Using the text on RSA and public key cryptosystems, answer the following, marking each answer with its letter.
(a) Who developed the method known as RSA?
(b) What general scheme is discussed before the specific mechanics of implementing RSA?
(c) By what does frequency analysis proceed before educated guesses are made about how to decode each character?

■ SELECTED TEXT
┄┄┄┄┄┄┄┄┄┄┄┄┄┄┄┄┄┄┄┄
## 9.4   Going Farther: RSA

One of the best known applications of number theory is to what is known as a public key cryptosystem. The idea behind a public key cryptosystem is that one person, let's call her Alice, can tell anyone and everyone enough information to encode a message to be sent to her, but only Alice can decode the message. This certainly runs counter to intuition. If one has enough information to encode a message, why can't they run the process in reverse to decode it?

Several different methods for implementing public key cryptosystems have been proposed. One of the first, and certainly the best known, was developed by Rivest, Shamir, and Adelman, and is known as RSA. Before describing the specific mechanics involved in implementing RSA, we first discuss a general scheme known as text blocking that is incorporated into most cryptosystems.

### 9.4.1   Text Blocking

The crytosystems we have introduced thus far have been based on the idea of encoding messages a single letter at a time. Most cryptographic schemes of this type are not useful in practice because they will be vulnerable to frequency analysis. Recall that frequency analysis proceeds by counting the number of times each character occurs in an encoded message, and then making educated guesses about how to decode each character.
┄┄┄┄┄┄┄┄┄┄┄┄┄┄┄┄┄┄┄┄
■ DATA PROVIDED

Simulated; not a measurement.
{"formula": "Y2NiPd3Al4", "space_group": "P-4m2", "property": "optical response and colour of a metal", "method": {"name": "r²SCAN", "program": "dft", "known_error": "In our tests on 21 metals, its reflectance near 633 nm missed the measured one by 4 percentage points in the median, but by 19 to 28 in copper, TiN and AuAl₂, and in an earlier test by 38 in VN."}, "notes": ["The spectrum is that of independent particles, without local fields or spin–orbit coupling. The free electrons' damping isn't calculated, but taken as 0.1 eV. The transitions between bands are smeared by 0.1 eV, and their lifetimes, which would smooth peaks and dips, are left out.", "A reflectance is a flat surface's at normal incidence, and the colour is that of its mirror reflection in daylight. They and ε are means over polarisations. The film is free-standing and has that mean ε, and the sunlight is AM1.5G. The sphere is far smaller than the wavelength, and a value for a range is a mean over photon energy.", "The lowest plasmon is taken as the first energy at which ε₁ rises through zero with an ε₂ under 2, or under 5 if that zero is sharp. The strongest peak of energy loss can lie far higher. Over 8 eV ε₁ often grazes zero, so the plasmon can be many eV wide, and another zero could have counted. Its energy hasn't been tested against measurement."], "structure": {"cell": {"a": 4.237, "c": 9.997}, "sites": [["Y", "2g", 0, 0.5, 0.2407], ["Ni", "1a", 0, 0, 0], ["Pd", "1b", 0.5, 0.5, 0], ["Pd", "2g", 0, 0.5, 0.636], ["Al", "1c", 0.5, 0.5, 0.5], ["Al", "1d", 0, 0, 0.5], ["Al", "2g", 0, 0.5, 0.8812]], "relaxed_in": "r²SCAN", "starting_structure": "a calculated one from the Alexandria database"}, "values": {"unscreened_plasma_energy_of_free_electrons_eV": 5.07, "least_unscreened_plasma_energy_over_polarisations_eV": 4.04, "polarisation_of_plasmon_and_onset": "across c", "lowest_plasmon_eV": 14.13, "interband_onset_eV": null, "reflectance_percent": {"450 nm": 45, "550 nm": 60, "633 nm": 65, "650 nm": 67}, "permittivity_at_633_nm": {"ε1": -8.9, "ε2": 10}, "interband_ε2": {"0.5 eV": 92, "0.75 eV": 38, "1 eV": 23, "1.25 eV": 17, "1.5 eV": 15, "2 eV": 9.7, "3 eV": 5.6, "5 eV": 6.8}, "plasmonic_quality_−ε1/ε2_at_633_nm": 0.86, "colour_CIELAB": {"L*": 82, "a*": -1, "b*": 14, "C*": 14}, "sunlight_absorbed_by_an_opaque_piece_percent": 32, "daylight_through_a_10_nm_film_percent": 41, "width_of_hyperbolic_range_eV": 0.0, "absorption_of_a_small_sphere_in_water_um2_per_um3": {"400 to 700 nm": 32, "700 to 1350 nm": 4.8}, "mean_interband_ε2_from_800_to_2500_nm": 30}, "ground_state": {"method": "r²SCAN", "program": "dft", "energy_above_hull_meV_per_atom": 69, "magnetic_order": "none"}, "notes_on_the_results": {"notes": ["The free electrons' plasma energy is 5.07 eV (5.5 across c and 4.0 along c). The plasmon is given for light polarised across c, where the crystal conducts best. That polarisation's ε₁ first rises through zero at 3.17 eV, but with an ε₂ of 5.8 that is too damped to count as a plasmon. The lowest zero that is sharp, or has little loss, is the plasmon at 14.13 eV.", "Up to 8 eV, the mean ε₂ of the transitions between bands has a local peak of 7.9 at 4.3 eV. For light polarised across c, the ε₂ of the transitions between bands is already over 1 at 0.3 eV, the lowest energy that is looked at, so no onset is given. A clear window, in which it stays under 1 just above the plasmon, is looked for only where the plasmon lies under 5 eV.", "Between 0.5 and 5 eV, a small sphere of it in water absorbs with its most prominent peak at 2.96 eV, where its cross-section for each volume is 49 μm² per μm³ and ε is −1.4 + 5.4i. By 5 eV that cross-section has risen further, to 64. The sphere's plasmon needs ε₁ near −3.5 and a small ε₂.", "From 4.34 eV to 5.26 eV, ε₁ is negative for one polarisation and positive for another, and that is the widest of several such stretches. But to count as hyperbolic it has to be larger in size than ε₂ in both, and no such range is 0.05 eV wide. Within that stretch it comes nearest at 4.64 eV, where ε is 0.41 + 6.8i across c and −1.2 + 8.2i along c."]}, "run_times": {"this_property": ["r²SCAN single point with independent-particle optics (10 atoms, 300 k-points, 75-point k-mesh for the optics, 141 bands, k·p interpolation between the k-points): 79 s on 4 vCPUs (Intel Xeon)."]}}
┄┄┄┄┄┄┄┄┄┄┄┄┄┄┄┄┄┄┄┄
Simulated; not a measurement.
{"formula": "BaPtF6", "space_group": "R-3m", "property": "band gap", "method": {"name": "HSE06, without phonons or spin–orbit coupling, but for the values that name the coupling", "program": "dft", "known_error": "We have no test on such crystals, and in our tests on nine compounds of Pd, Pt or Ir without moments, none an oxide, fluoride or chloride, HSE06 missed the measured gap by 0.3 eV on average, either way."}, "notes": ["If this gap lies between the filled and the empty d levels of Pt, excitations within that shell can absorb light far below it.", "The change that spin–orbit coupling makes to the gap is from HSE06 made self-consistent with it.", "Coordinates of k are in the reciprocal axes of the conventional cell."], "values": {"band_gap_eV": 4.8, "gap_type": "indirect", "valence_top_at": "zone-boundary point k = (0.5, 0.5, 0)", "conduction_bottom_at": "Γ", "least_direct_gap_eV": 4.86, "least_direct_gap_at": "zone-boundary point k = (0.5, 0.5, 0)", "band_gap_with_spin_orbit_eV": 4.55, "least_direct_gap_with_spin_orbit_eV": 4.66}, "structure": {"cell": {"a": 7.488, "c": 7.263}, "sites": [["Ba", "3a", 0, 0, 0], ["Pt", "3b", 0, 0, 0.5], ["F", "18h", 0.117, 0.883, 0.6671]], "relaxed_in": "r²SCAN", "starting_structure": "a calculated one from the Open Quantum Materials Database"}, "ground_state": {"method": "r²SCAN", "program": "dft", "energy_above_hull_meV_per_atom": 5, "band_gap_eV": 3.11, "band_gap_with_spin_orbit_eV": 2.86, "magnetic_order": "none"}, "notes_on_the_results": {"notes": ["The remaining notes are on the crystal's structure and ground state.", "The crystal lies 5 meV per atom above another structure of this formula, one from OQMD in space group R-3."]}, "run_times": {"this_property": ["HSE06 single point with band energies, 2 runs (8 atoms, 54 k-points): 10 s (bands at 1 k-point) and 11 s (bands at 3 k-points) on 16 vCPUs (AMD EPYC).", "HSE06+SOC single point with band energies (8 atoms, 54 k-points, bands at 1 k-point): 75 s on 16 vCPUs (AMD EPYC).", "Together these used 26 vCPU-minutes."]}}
┄┄┄┄┄┄┄┄┄┄┄┄┄┄┄┄┄┄┄┄
■ RESPONSE
(a) Rivest, Shamir, and Adelman.
(b) Text blocking.
(c) By counting the number of times each character occurs in an encoded message.